Small-urban and rural areas in Romania are confronted with the paradox of lacking vital community spaces, while experiencing a fundamental mismatch between the abundance of unused/underused built environment and unmet local needs and opportunities. This, in turn, exacerbates the demographic decline and, consequently, the physical and economic degradation of these territories.
In such slack market conditions, space initiatives need a wider, and more diverse and innovative array of resources, including - as a critical basis - community finance and sweat equity resources. Sustainable place-based regenerations in such contexts are limited in replicating the mostly black and white examples of Western Europe wealthier economies, whereby such places are transformed given more dynamic market forces and/or more generous public body budgets.
Furthermore, sustainable place-based regeneration initiatives challenge the bias of conventional planning and investment policies based on growth and new development, with little understanding of the particularities of declining areas.
My concept is to help support such emergent ecosystems of people and organizations that run place-based initiatives, to gain knowledge resources, inspiration and courage to overcome these barriers.
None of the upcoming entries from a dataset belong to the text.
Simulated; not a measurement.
{"formula": "Ti6Ru5Rh", "space_group": "Immm", "property": "relaxed structure and formation energy", "method": {"name": "r²SCAN", "program": "dft", "known_error": "On alloys and other crystals with few anions or none in our tests, it missed measured formation enthalpies by 0.05 eV per atom and volumes by 1.5% on average. Its competing phases and elements may have used any of our builds. Put on one zero, their energies agreed within 0.13 meV per atom in nine of ten, but about one magnetic run in fifty ended in another state."}, "notes": ["A learned potential took the relaxation's first steps, and DFT finished it. No distortion of lower symmetry was looked for, except any that an order of spins or orbitals brings, so the crystal may be unstable against one.", "The hull is built from a list of measured and predicted phases of these elements, in the same method. Most of those were relaxed by a learned potential and then loosely by DFT, which in a few left the potential's cell as it was.", "In our tests the cohesive energies of 22 transition metals missed by 0.4 eV per atom on average, and a compound carries its elements' errors in proportion.", "The states at the Fermi level are averaged over about 0.1 eV.", "A label such as Ti1 counts that element's sites, in the structure's order.", "The formation energy is relative to ω-Ti (lower in r²SCAN than its usual form), hcp Ru and fcc Rh.", "Our list of phases has no other structure of this formula, so none was compared."], "values": {"formation_energy_eV_per_atom": -0.832, "energy_above_hull_meV_per_atom": 3, "cohesive_energy_eV_per_atom": 6.25, "band_gap_eV": 0.0, "states_at_fermi_level_per_eV_per_atom": 0.34, "unenhanced_sommerfeld_coefficient_mJ_per_K2_per_mol_of_atoms": 0.81, "density_g_per_cm3": 8.59, "volume_Å3_per_atom": 14.43, "magnetic_order": "none", "dimensions_of_bonding": 3, "is_polar": false, "nearest_neighbours_Å": {"Ti–Ru": 2.64, "Ti–Rh": 2.67}, "neighbours": {"Ti1": "6 Ru (4 at 2.64 and 2 at 2.66 Å), 2 Rh at 2.67 Å and 6 Ti (1 at 3.03, 4 at 3.08 and 1 at 3.11 Å)", "Ti2": "7 Ru (4 at 2.65, 2 at 2.66 and 1 at 2.67 Å), 1 Rh at 2.68 Å and 6 Ti at 3.04 to 3.09 Å", "Ru1": "8 Ti (4 at 2.64 and 4 at 2.67 Å), 4 Ru at 3.07 Å and 2 Rh at 3.07 Å", "Ru2": "8 Ti (2 at 2.64 and 6 at 2.65 Å) and 6 Ru at 3.07 Å", "Ru3": "8 Ti (2 at 2.65 and 6 at 2.66 Å), 2 Rh at 3.06 Å and 4 Ru at 3.07 Å", "Rh": "8 Ti (4 at 2.67 and 4 at 2.68 Å) and 6 Ru (4 at 3.06 and 2 at 3.07 Å)"}, "lowest_mixture_of_other_formulas": [{"formula": "TiRu", "space_group": "Pm-3m", "share_of_atoms": 0.833, "formation_energy_eV_per_atom": -0.839, "structure_is_from": "the Materials Project"}, {"formula": "TiRh", "space_group": "Cmcm", "share_of_atoms": 0.167, "formation_energy_eV_per_atom": -0.814, "structure_is_by_analogy": true}], "energy_above_that_mixture_meV_per_atom": 3}, "structure": {"cell": {"a": 4.336, "b": 6.142, "c": 13.005}, "sites": [["Ti", "4g", 0, 0.2465, 0], ["Ti", "8l", 0, 0.2516, 0.3319], ["Ru", "2b", 0, 0.5, 0.5], ["Ru", "4i", 0, 0, 0.1667], ["Ru", "4j", 0.5, 0, 0.3343], ["Rh", "2c", 0.5, 0.5, 0]], "relaxed_in": "r²SCAN", "before_relaxation": {"source": "a calculated one from the Alexandria database", "space_group": "Immm", "cell": {"a": 4.368, "b": 6.173, "c": 13.063}, "sites": [["Ti", "4g", 0, 0.2466, 0], ["Ti", "8l", 0, 0.2516, 0.3321], ["Ru", "2b", 0, 0.5, 0.5], ["Ru", "4i", 0, 0, 0.1666], ["Ru", "4j", 0.5, 0, 0.334], ["Rh", "2c", 0.5, 0.5, 0]]}}, "notes_on_the_results": {"notes": ["The relaxed crystal is itself among the listed phases, one from Alexandria.", "No lower state came from starting with parallel spins."]}, "run_times": {"relaxation_and_ground_state": ["The learned potential PET-MAD, first guess at the structure, which DFT may not use (12 atoms): 12 s on 4 vCPUs (AMD EPYC).", "r²SCAN single point, 4 runs (12 atoms): from 16 s (192 k-points, light settings) to 41 s (192 k-points, spin-polarised, light settings) on 4 vCPUs (Intel Xeon), summing to 1.9 min.", "r²SCAN single point (12 atoms, 540 k-points): 20 s on 16 vCPUs (Intel Xeon).", "r²SCAN relaxation (12 atoms, 240 k-points, 5 steps): 10 s on 16 vCPUs (Intel Xeon).", "r²SCAN single point with band energies (12 atoms, 243 k-points, bands at 220 k-points): 18 s on 16 vCPUs (Intel Xeon).", "Together these used 21 vCPU-minutes."]}}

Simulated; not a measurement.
{"formula": "Hf2TiNi2Pd2As4", "space_group": "Pm", "property": "electric field gradients and quadrupole couplings", "method": {"name": "r²SCAN", "program": "our DFT code", "known_error": "In our tests on 74 crystals, 83 quadrupole couplings of various elements lay typically 10% from the measured ones, and within 25% four times in five, though small ones can be far off."}, "notes": ["The gradients are for atoms at rest. Vzz is the tensor's principal value of largest size. A coupling is the size of eQVzz/h, for the isotope's tabulated quadrupole moment Q (Stone, IAEA, INDC(NDS)-0833, 2021). A site's number counts its element's sites in the structure's order.", "Spin–orbit coupling is left out, which can move the gradients at and beside Hf. In our tests it moved some heavy elements' by next to nothing, and Bi's in Bi₂Se₃ by over half."], "caution": "Some of these results are doubtful; see the notes after them.", "structure": {"cell": {"a": 6.4, "b": 3.809, "c": 7.356, "beta": 89.9}, "sites": [["Hf", "1a", 0, 0, 0], ["Hf", "1b", 0.0719, 0.5, 0.6226], ["Ti", "1a", 0.507, 0, 0.1419], ["Ni", "1a", 0.3957, 0, 0.7598], ["Ni", "1a", 0.9113, 0, 0.3709], ["Pd", "1b", 0.1733, 0.5, 0.2522], ["Pd", "1b", 0.6902, 0.5, 0.8816], ["As", "1a", 0.3216, 0, 0.4477], ["As", "1a", 0.774, 0, 0.6698], ["As", "1b", 0.2996, 0.5, 0.9324], ["As", "1b", 0.7657, 0.5, 0.2252]], "relaxed_in": "r²SCAN", "starting_structure": "a calculated one from the Open Quantum Materials Database"}, "values": {"sites": {"Hf1": {"Vzz_1e21_V_per_m2": -9.2, "asymmetry": 0.3, "isotope": "177Hf", "quadrupole_coupling_size_MHz": 750, "highest_NQR_line_MHz": 159}, "Hf2": {"Vzz_1e21_V_per_m2": -13.6, "asymmetry": 0.87, "isotope": "177Hf", "quadrupole_coupling_size_MHz": 1108, "highest_NQR_line_MHz": 218}, "Ti": {"Vzz_1e21_V_per_m2": -2.29, "asymmetry": 0.48, "isotope": "49Ti", "quadrupole_coupling_size_MHz": 13.7, "highest_NQR_line_MHz": 2.86}, "Ni1": {"Vzz_1e21_V_per_m2": 1.21, "asymmetry": 0.21, "isotope": "61Ni", "quadrupole_coupling_size_MHz": 4.74, "highest_NQR_line_MHz": 2.39}, "Ni2": {"Vzz_1e21_V_per_m2": -1.55, "asymmetry": 0.58, "isotope": "61Ni", "quadrupole_coupling_size_MHz": 6.05, "highest_NQR_line_MHz": 3.19}, "Pd1": {"Vzz_1e21_V_per_m2": null}, "Pd2": {"Vzz_1e21_V_per_m2": null}, "As1": {"Vzz_1e21_V_per_m2": 14.8, "asymmetry": 0.76, "Vzz_axis": "at 46° to its shortest bond (to Ni)", "isotope": "75As", "quadrupole_coupling_size_MHz": 111, "highest_NQR_line_MHz": 60.6}, "As2": {"Vzz_1e21_V_per_m2": -1.43, "asymmetry": 0.64, "Vzz_axis": "along b", "isotope": "75As", "quadrupole_coupling_size_MHz": 10.7, "highest_NQR_line_MHz": 5.72}, "As3": {"Vzz_1e21_V_per_m2": 3.54, "asymmetry": 0.07, "Vzz_axis": "at 54° to its shortest bond (to Ni)", "isotope": "75As", "quadrupole_coupling_size_MHz": 26.6, "highest_NQR_line_MHz": 13.3}, "As4": {"Vzz_1e21_V_per_m2": 10.6, "asymmetry": 0.6, "Vzz_axis": "towards a neighbouring Pd", "isotope": "75As", "quadrupole_coupling_size_MHz": 80.0, "highest_NQR_line_MHz": 42.3}}}, "ground_state": {"method": "r²SCAN", "program": "our DFT code", "energy_above_hull_meV_per_atom": 28, "magnetic_order": "none"}, "notes_on_the_results": {"notes": ["In 10²¹ V/m², Vzz comes out as +2.56 (asymmetry 0.11) at Pd1 and −2.25 (asymmetry 0.83) at Pd2. That isn't given as a value, since it's what is left of large parts that cancel, on which our codes have disagreed.", "By Löwdin's projections, As1's p orbital along the axis of Vzz holds 1.17 electrons, and the two across it 1.32 each on average; As3's p orbital along the axis of Vzz holds 1.30 electrons, and the two across it 1.32 each on average; As4's p orbital along the axis of Vzz holds 1.21 electrons, and the two across it 1.32 each on average. These counts move charge from anions to cations, so they compare only between sites with like neighbours, and to about 0.03 electron. In our tests an imbalance of under 0.2 electron followed the gradient poorly.", "The gradient at Ni1 and Ni2 is less sure than the known error says. In our repeats of gradients over 0.3 × 10²¹ V/m² that passed our other checks, our DFT code's and VASP's sizes differed by over a quarter at 17 of 48 sites of Ni and 12 of 44 of Ir, against 4% of all others.", "At Hf1, Hf2, Ti, Ni1 and Ni2, a coarser mesh of k-points may change the gradient by up to a quarter, or by 0.04 × 10²¹ V/m² where it is small.", "Where the asymmetry is near 1, Vzz's sign and axis say little.", "The remaining notes are on the crystal's structure and ground state.", "The ground state's bands, in r²SCAN, touch or overlap only slightly, and that functional can close a real gap."]}, "run_times": {"this_property": ["Our DFT code, r²SCAN single point with electric field gradients, 2 runs (11 atoms): 59 s (480 k-points) and 72 s (1,008 k-points) on 16 vCPUs (Intel Xeon).", "Our DFT code, r²SCAN single point (11 atoms, 480 k-points): 29 s on 16 vCPUs (AMD EPYC).", "Together these used 43 vCPU-minutes."]}}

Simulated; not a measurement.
{"formula": "ZnInGaSe2S2", "space_group": "C2", "property": "lattice thermal conductivity", "of": {"temperature_K": 300}, "method": {"name": "the phonons' Boltzmann equation with three-phonon, four-phonon and isotope scattering, and wave-like tunnelling between branches, on forces from r²SCAN", "program": "The DFT code, phono3py 4.13 and FourPhonon 1.3, with our own scripts for the force constants", "known_error": "In our test of r²SCAN near 300 K on 44 crystals that are bonded in three dimensions, it lay typically 13% above single crystals' measured values and 50% above polycrystals', and one in ten was off by a factor of 2."}, "notes": ["In and Ga are ordered here on sites with like surroundings, over which a real sample may mix them at random. The conductivity is the ordered model's. Scattering by disorder is left out, so the disordered alloy's may be several times lower, above all where it mixes unlike masses.", "The conductivity is a mean over directions, for the perfect lattice as it is at 0 K, whether or not that survives to this temperature.", "The force constants were fitted to the forces in 206 randomly displaced supercells, with Born charges found by perturbation theory with r²SCAN.", "The strongest bonds set the cubic forces' share, which says little of a loosely held atom.", "The carriers' medians are weighted by the heat that each mode carries, and that of the free path needn't be the product of the other two. These medians follow whichever modes still carry the heat, so more scattering can raise them.", "Branches are counted from the lowest at each wavevector.", "The phonons' mesh has 1,638 wavevectors, and a listed mode's share of the heat is that of all its equivalent wavevectors together. The modes nearest Γ also stand for the longer waves that the mesh misses, so their shares, and those of the lowest frequencies, depend on the mesh.", "Tunnelling between branches is in the conductivity, and is left out of the shares of the heat and of the medians.", "The grains' walls are taken to scatter every phonon. The values by axis within one grain include tunnelling.", "Wavevectors q are in the reciprocal axes of the conventional cell.", "The remaining notes are on the crystal's structure and ground state.", "The gap in r²SCAN is typically 20 to 30% too narrow, by our tests."], "values": {"conductivity_W_per_m_K": 8.0, "conductivity_by_axis_W_per_m_K": {"a": 6.8, "b": 9.3, "c": 7.1}, "principal_conductivities_W_per_m_K": [6.8, 7.9, 9.3], "isotopically_pure_conductivity_W_per_m_K": 8.1, "conductivity_in_100_nm_grains_W_per_m_K": 3.7, "conductivity_by_axis_within_one_100_nm_grain_W_per_m_K": {"a": 3.1, "b": 4.4, "c": 3.3}, "frequency_below_which_heat_is_carried_in_100_nm_grains_cm-1": {"50%": 48, "90%": 85}, "percent_of_heat_by_the_lowest_three_branches_in_100_nm_grains": 83, "lattice_thermal_diffusivity_mm2_per_s": 5.1, "isochoric_heat_capacity_MJ_per_m3_K": 1.57, "heat_carriers": {"median_free_path_nm": 120, "median_speed_km_per_s": 2.2, "median_lifetime_ps": 46, "percent_of_heat_capacity_that_carries_half_the_heat": 0.97}, "frequency_below_which_heat_is_carried_cm-1": {"50%": 38, "90%": 67}, "percent_of_heat_by_frequency_cm-1": {"0 to 20": 17, "20 to 30": 18, "30 to 40": 18, "40 to 50": 18, "50 to 60": 14, "60 to 70": 6, "70 to 80": 3, "80 to 90": 2, "over 90": 4}, "percent_of_heat_by_branch": {"1": 35, "2": 30, "3": 27, "4": 2, "5": 2, "6": 1, "7 to 21": 4}, "modes_that_carry_the_most_heat": [{"branch": 3, "at": "q = (0, 1/7, 0)", "equivalent_wavevectors": 2, "frequency_cm-1": 16, "speed_km_per_s": 3.6, "lifetime_ps": 260, "percent_of_heat": 1.9}, {"branch": 3, "at": "q = (1/9, 0, −1/13)", "equivalent_wavevectors": 2, "frequency_cm-1": 20, "speed_km_per_s": 3.9, "lifetime_ps": 170, "percent_of_heat": 1.7}, {"branch": 3, "at": "q = (0, 0, 1/13)", "equivalent_wavevectors": 2, "frequency_cm-1": 23, "speed_km_per_s": 3.6, "lifetime_ps": 160, "percent_of_heat": 1.6}, {"branch": 1, "at": "q = (1/9, 0, −1/13)", "equivalent_wavevectors": 2, "frequency_cm-1": 10, "speed_km_per_s": 2.2, "lifetime_ps": 480, "percent_of_heat": 1.5}, {"branch": 3, "at": "q = (1/9, 0, 0)", "equivalent_wavevectors": 2, "frequency_cm-1": 23, "speed_km_per_s": 3.5, "lifetime_ps": 150, "percent_of_heat": 1.4}, {"branch": 2, "at": "q = (0, 1/7, 0)", "equivalent_wavevectors": 2, "frequency_cm-1": 13, "speed_km_per_s": 2.7, "lifetime_ps": 330, "percent_of_heat": 1.4}, {"branch": 1, "at": "q = (1/9, 1/7, 0)", "equivalent_wavevectors": 4, "frequency_cm-1": 14, "speed_km_per_s": 2.2, "lifetime_ps": 230, "percent_of_heat": 1.3}, {"branch": 3, "at": "q = (1/9, 1/7, −1/13)", "equivalent_wavevectors": 4, "frequency_cm-1": 29, "speed_km_per_s": 4.2, "lifetime_ps": 70, "percent_of_heat": 1.3}], "heat_capacity_weighted_anharmonic_linewidth_percent_of_frequency": 1.2, "cubic_forces_at_classical_thermal_displacements_percent_of_harmonic": 19, "four_phonon_percent_of_heat_carrying_phonons_scattering": 8, "tunnelling_percent_of_conductivity": 1}, "structure": {"cell": {"a": 7.875, "b": 10.731, "c": 5.643, "beta": 134.23}, "sites": [["Zn", "2a", 0, 0, 0], ["In", "2a", 0, 0.5042, 0], ["Ga", "2b", 0, 0.7602, 0.5], ["Se", "4c", 0.2279, 0.1433, 0.4767], ["S", "4c", 0.2326, 0.8715, 0.9844]], "relaxed_in": "r²SCAN", "starting_structure": "a calculated one from the Open Quantum Materials Database"}, "ground_state": {"method": "r²SCAN", "program": "dft", "energy_above_hull_meV_per_atom": 18, "magnetic_order": "none"}, "notes_on_the_results": {"notes": ["The direction of the lowest principal value lies 13° from a.", "The conductivity would be 9% higher without four-phonon scattering, and 1% lower in the relaxation-time approximation.", "Our own correction for the longest sound waves, which phono3py's mesh samples poorly, gives 11% of the conductivity.", "By the fitted force constants, the lowest optical mode at Γ is 76 cm⁻¹, with 47% of its kinetic energy on Se, 28% on In and 15% on Zn; and the lowest mode of the waves that double the cell, at q = (0, 0, 1/2), is 43 cm⁻¹, with 37% of its kinetic energy on Se, 27% on In, 17% on Ga and 13% on Zn. A mode can be low because its atoms are heavy, so these shares needn't show which atom is held most loosely.", "A separate calculation of its harmonic spectrum, by frozen waves, found no imaginary mode at its own wavevectors."]}, "run_times": {"this_property": ["Drawing of randomly displaced supercells: 2 s on 4 vCPUs (AMD EPYC).", "r²SCAN single point, 192 runs: from 11 s (21 atoms, 12 k-points) to 32 s (35 atoms, 2×2×2 k-mesh) on 4 vCPUs (AMD EPYC), summing to 65 min.", "r²SCAN single point, 18 runs: from 10 s (35 atoms, 12 k-points) to 16 s (35 atoms, 16 k-points) on 16 vCPUs (AMD EPYC), summing to 3.5 min.", "r²SCAN DFPT permittivity and Born charges with their ground state (7 atoms, 96 k-points, further k-points of its own for the field's response): 32 s on 16 vCPUs (AMD EPYC).", "phono3py and FourPhonon, phonon Boltzmann transport with three-phonon scattering and randomly sampled four-phonon processes, after a fit of force constants to given forces (7 atoms, 1,638 three-phonon q-points): 4.8 min on 16 vCPUs (Intel Xeon).", "Together these used 6.7 vCPU-hours."]}}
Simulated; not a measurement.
{"formula": "Sr2GeO4", "space_group": "Fddd", "property": "Seebeck coefficient against doping and temperature", "of": {"carriers": "holes"}, "method": {"name": "Boltzmann equation at a constant relaxation time, on r²SCAN's bands with spin–orbit coupling", "program": "The DFT code and BoltzTraP2 26.3.1", "known_error": "In our only tests with gaps over 1 eV in r²SCAN, on three oxides and TiCoSb, whose gaps reach 2.2 eV, it fell short of all 14 measured coefficients, typically by a third."}, "notes": ["BoltzTraP2 interpolated the bands from 173 k-points that symmetry leaves distinct, and misses further points near the edges by about 2 meV.", "Each mass is that of one parabolic band with as many holes and the same conductivity or Seebeck coefficient.", "The values without an axis are for grains of all orientations side by side.", "While one sign of carrier conducts, the coefficient depends on how the relaxation time changes with energy, and not on its length. The second set of values has scattering in proportion to the density of states, which in doped crystals missed measurements by more, nearly always falling short, and sometimes had the wrong sign.", "Doping only moves the Fermi level in the static crystal's bands, which is crude at 10²¹ per cm³. Phonon drag and polarons are left out, and whether the crystal can be so doped or so heated isn't calculated.", "The remaining notes are on the crystal's structure and ground state.", "The gap in r²SCAN is typically 20 to 30% too narrow, by our tests."], "caution": "Some of these results are doubtful; see the notes after them.", "structure": {"origin_choice": 2, "cell": {"a": 6.574, "b": 10.463, "c": 13.05}, "sites": [["Sr", "16f", 0.125, 0.439, 0.125], ["Ge", "8a", 0.125, 0.125, 0.125], ["O", "32h", 0.0327, 0.2689, 0.4441]], "relaxed_in": "r²SCAN", "starting_structure": "a calculated one from the Alexandria database"}, "values": {"net_doping_per_cm3": [1e+18, 1e+19, 1e+20, 1e+21], "seebeck_coefficient_microvolt_per_K": {"300 K": [725, 526, 330, 140], "600 K": [784, 585, 387, 188], "900 K": [825, 626, 428, 231]}, "seebeck_coefficient_with_scattering_by_density_of_states_microvolt_per_K": {"300 K": [660, 462, 269, 104], "600 K": [747, 549, 351, 157], "900 K": [791, 592, 394, 197]}, "seebeck_coefficient_by_axis_microvolt_per_K": {"a": {"300 K": [725, 527, 330, 140], "600 K": [781, 582, 384, 185], "900 K": [819, 621, 422, 224]}, "b": {"300 K": [720, 522, 324, 134], "600 K": [778, 580, 382, 183], "900 K": [816, 618, 419, 221]}, "c": {"300 K": [730, 532, 335, 148], "600 K": [793, 594, 396, 198], "900 K": [840, 642, 444, 248]}}, "conductivity_over_relaxation_time_1e18_per_ohm_m_s": {"300 K": [0.0094, 0.094, 0.93, 8.3], "600 K": [0.0063, 0.063, 0.62, 5.6], "900 K": [0.0043, 0.043, 0.43, 3.9]}, "conductivity_over_relaxation_time_by_axis_1e18_per_ohm_m_s": {"a": {"300 K": [0.01, 0.1, 0.99, 8.9], "600 K": [0.0067, 0.067, 0.66, 5.9], "900 K": [0.0045, 0.045, 0.44, 4.1]}, "b": {"300 K": [0.01, 0.1, 0.99, 8.6], "600 K": [0.0064, 0.064, 0.64, 5.7], "900 K": [0.0043, 0.043, 0.42, 3.9]}, "c": {"300 K": [0.0082, 0.082, 0.81, 7.4], "600 K": [0.0058, 0.058, 0.57, 5.3], "900 K": [0.0042, 0.042, 0.42, 3.9]}}, "fermi_level_below_the_valence_band_top_eV": {"300 K": [-0.15, -0.09, -0.03, 0.04], "600 K": [-0.37, -0.25, -0.13, 0.0], "900 K": [-0.61, -0.43, -0.25, -0.07]}, "conductivity_mass_in_electron_masses": {"300 K": [3.0, 3.0, 3.0, 3.4], "600 K": [4.5, 4.5, 4.5, 5.0], "900 K": [6.5, 6.5, 6.6, 7.1]}, "seebeck_mass_in_electron_masses": {"300 K": [6.0, 6.0, 6.0, 5.6], "600 K": [4.7, 4.7, 4.7, 4.3], "900 K": [4.3, 4.3, 4.3, 4.2]}, "highest_power_factor_over_relaxation_time_1e10_W_per_m_K2_s": {"300 K": 17, "600 K": 20, "900 K": 21}, "doping_at_that_power_factor_per_cm3": {"300 K": 7e+20, "600 K": 9e+20, "900 K": 1e+21}, "seebeck_coefficient_at_that_power_factor_microvolt_per_K": {"300 K": 174, "600 K": 195, "900 K": 231}, "gap_of_these_bands_eV": 4.17}, "ground_state": {"method": "r²SCAN", "program": "dft", "energy_above_hull_meV_per_atom": 22, "magnetic_order": "none"}, "notes_on_the_results": {"notes": ["The bands have a gap of 4.17 eV, against a gap of 4.17 eV without spin–orbit coupling.", "Within 0.3 eV of their top, the valence bands have maxima at a point near k = (0, 0.61, 0) (2 valleys), at a point near k = (0.6, 0.01, 0.01) (2 valleys, 0.01 eV lower) and at the zone-boundary point k = (0.5, 0.5, 0.5) (2 valleys, 0.27 eV lower). Here k is in the reciprocal axes of the conventional cell. Valleys with a barrier of under 15 meV between them count as one.", "The highest power factor is sought among the dopings of 10¹⁷ to 10²¹ per cm³ that give the coefficient the carriers' own sign, and leave the Fermi level within 0.5 eV of the gap. At 900 K it is still rising at one of those limits.", "The remaining notes are on the crystal's structure and ground state.", "The crystal lies 22 meV per atom above another structure of this formula, one from the Materials Project in space group Pna2_1."]}, "run_times": {"this_property": ["r²SCAN+SOC single point with band energies, 3 runs (14 atoms, 45 k-points): from 9 s (bands at 42 k-points) to 34 s (bands at 138 k-points) on 16 vCPUs (AMD EPYC), summing to 58 s.", "BoltzTraP2, band interpolation and Boltzmann transport (14 atoms, 14 bands, 173 irreducible k-points): 5 s on 4 vCPUs (AMD EPYC).", "BoltzTraP2, band interpolation and search for valleys (14 atoms, 14 bands, 173 irreducible k-points): 3 s on 4 vCPUs (AMD EPYC).", "Together these used 16 vCPU-minutes."]}}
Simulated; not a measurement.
{"formula": "YRhTeO6", "space_group": "P-31c", "property": "orbital make-up of the electronic states", "method": {"name": "r²SCAN, with Löwdin's projections of the states", "program": "our DFT code", "known_error": "In our tests on 61 crystals, our DFT code and VASP agreed within 0.05 eV on a centre and 1 point on a share nine times in ten, but another choice of orbitals often changes a share by 10 to 60% of itself, and typically moves a centre by 0.1 eV, or by 0.3 for an early metal's d and 0.7 for a metal's p."}, "notes": ["Our DFT code projects the states on free atoms' orbitals, made orthogonal by Löwdin's method, and our own script averages over energy, so counts and shares are approximate.", "A shell's centre is the mean energy of the middle 80% of its filled states, over all its element's atoms, and its marks are the means around their 10% and 90% points. Its count includes its share of the bonds, so a formally empty shell has one too.", "What a shell has below the lowest energy that is counted, as in the 2s bands of N, O and F, is left out, so its count can be short.", "Energies are from the valence-band top, and states are counted down to −12 eV, or −17 for Te 5s. A shell may have gaps between its marks, so its centre is a mean and needn't be a level. Weight in a distant band can pull a mark far out, and the centre too.", "The shares of the highest filled and the lowest empty state are means over any states that are degenerate with them. Those within 0.3 eV can differ, since a flatter band nearby can outweigh that state.", "The rest of the states lies in shells that aren't named, such as most elements' outer s, or in no orbital, as between the atoms. Most metals' empty p shells aren't projected on, so their neighbours' counts and shares take in part of that weight.", "The d shell of Y is wide enough to take in part of the neighbours' states, so its weight in the filled states can be too high.", "These states are calculated without spin–orbit coupling, which would split Te 5p.", "The remaining notes are on the crystal's structure and ground state.", "In our tests on compounds of Rh, Ir, Pd, Pt or Au with oxygen or a halogen, the gap in r²SCAN was typically 30 to 50% narrower than HSE06's, which may itself be too wide."], "structure": {"cell": {"a": 5.188, "c": 9.68}, "sites": [["Y", "2b", 0, 0, 0], ["Rh", "2c", "1/3", "2/3", 0.25], ["Te", "2d", "2/3", "1/3", 0.25], ["O", "12i", 0.0137, 0.3637, 0.6392]], "relaxed_in": "r²SCAN", "starting_structure": "a guess, made by putting other elements into another crystal's structure, and relaxing or resizing it with learned potentials"}, "values": {"filled_shells": {"Y 4d": {"electrons_per_atom": 1.0, "centre_eV": -4.36, "lower_mark_eV": -7.1, "upper_mark_eV": -1.6}, "Rh 4d": {"electrons_per_atom": 7.3, "centre_eV": -2.05, "lower_mark_eV": -6.0, "upper_mark_eV": -0.1}, "Te 5s": {"electrons_per_atom": 0.8, "centre_eV": -10.43, "lower_mark_eV": -10.7, "upper_mark_eV": -5.3}, "Te 5p": {"electrons_per_atom": 1.2, "centre_eV": -6.72, "lower_mark_eV": -7.1, "upper_mark_eV": -4.3}, "O 2p": {"electrons_per_atom": 4.9, "centre_eV": -3.88, "lower_mark_eV": -6.7, "upper_mark_eV": -1.7}}, "shares_within_0.3_eV_of_the_valence_band_top_percent": {"Rh 4d": 64, "O 2p": 32, "Y 4d": 1, "Te 5p": 1, "the rest": 1}, "shares_within_0.3_eV_of_the_conduction_band_bottom_percent": {"Rh 4d": 51, "O 2p": 27, "Y 4d": 7, "Te 5s": 3, "Te 5p": 2, "the rest": 10}, "shares_of_the_highest_filled_state_percent": {"Rh 4d": 60, "O 2p": 37, "Y 4d": 1, "the rest": 1}, "shares_of_the_lowest_empty_state_percent": {"Rh 4d": 53, "O 2p": 24, "Y 4d": 6, "Te 5p": 3, "Te 5s": 3, "the rest": 12}}, "ground_state": {"method": "r²SCAN", "program": "our DFT code", "energy_above_hull_meV_per_atom": 0, "magnetic_order": "none"}, "run_times": {"this_property": ["Our DFT code, r²SCAN single point with density of states (18 atoms, 108 k-points, 1,014-point k-mesh for the density of states): 15 s on 16 vCPUs (AMD EPYC)."]}}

The ecosystems built through IPbE are networks of community groups, civil society, entrepreneurs and public entities that have the know-how, resources and capabilities to appropriate latent spaces and revitalize them in a way that contributes to heritage preservation, cultural opportunity and quality community spaces.
IPbE aims to facilitate contexts whereby local communities learn to see hope instead of abandonment and then collectively act for the transformation of the local built environment to better match community needs. The process supported through IPbE has multiple emotional and cultural benefits:
On one hand, it creates contexts to appropriate and redefine the relation to space by shifting the mindset of local communities from civic apathy and discouragement to seeing the places they inhibit as commons and becoming active actors for their transformation. IPbE builds on the process of bringing local actors together for the physical transformation of latent spaces as means for community healing and narrative change. The narrative of despair, prevalent in such declining areas, is a challenge in itself, proven by the local development theorists explaining the mechanisms of self-fulfilling prophecies and lock-in syndrome. Residents of such distressed communities are often trapped in apathy and are difficult to mobilize in collective endeavors. IPbE incubates local ecosystems that can catalyze declining areas’ transition to a positive collective self representation, centered around new perspectives on richness of place, trust and collaboration, healing of sense of loss and bridging of generations and social groups.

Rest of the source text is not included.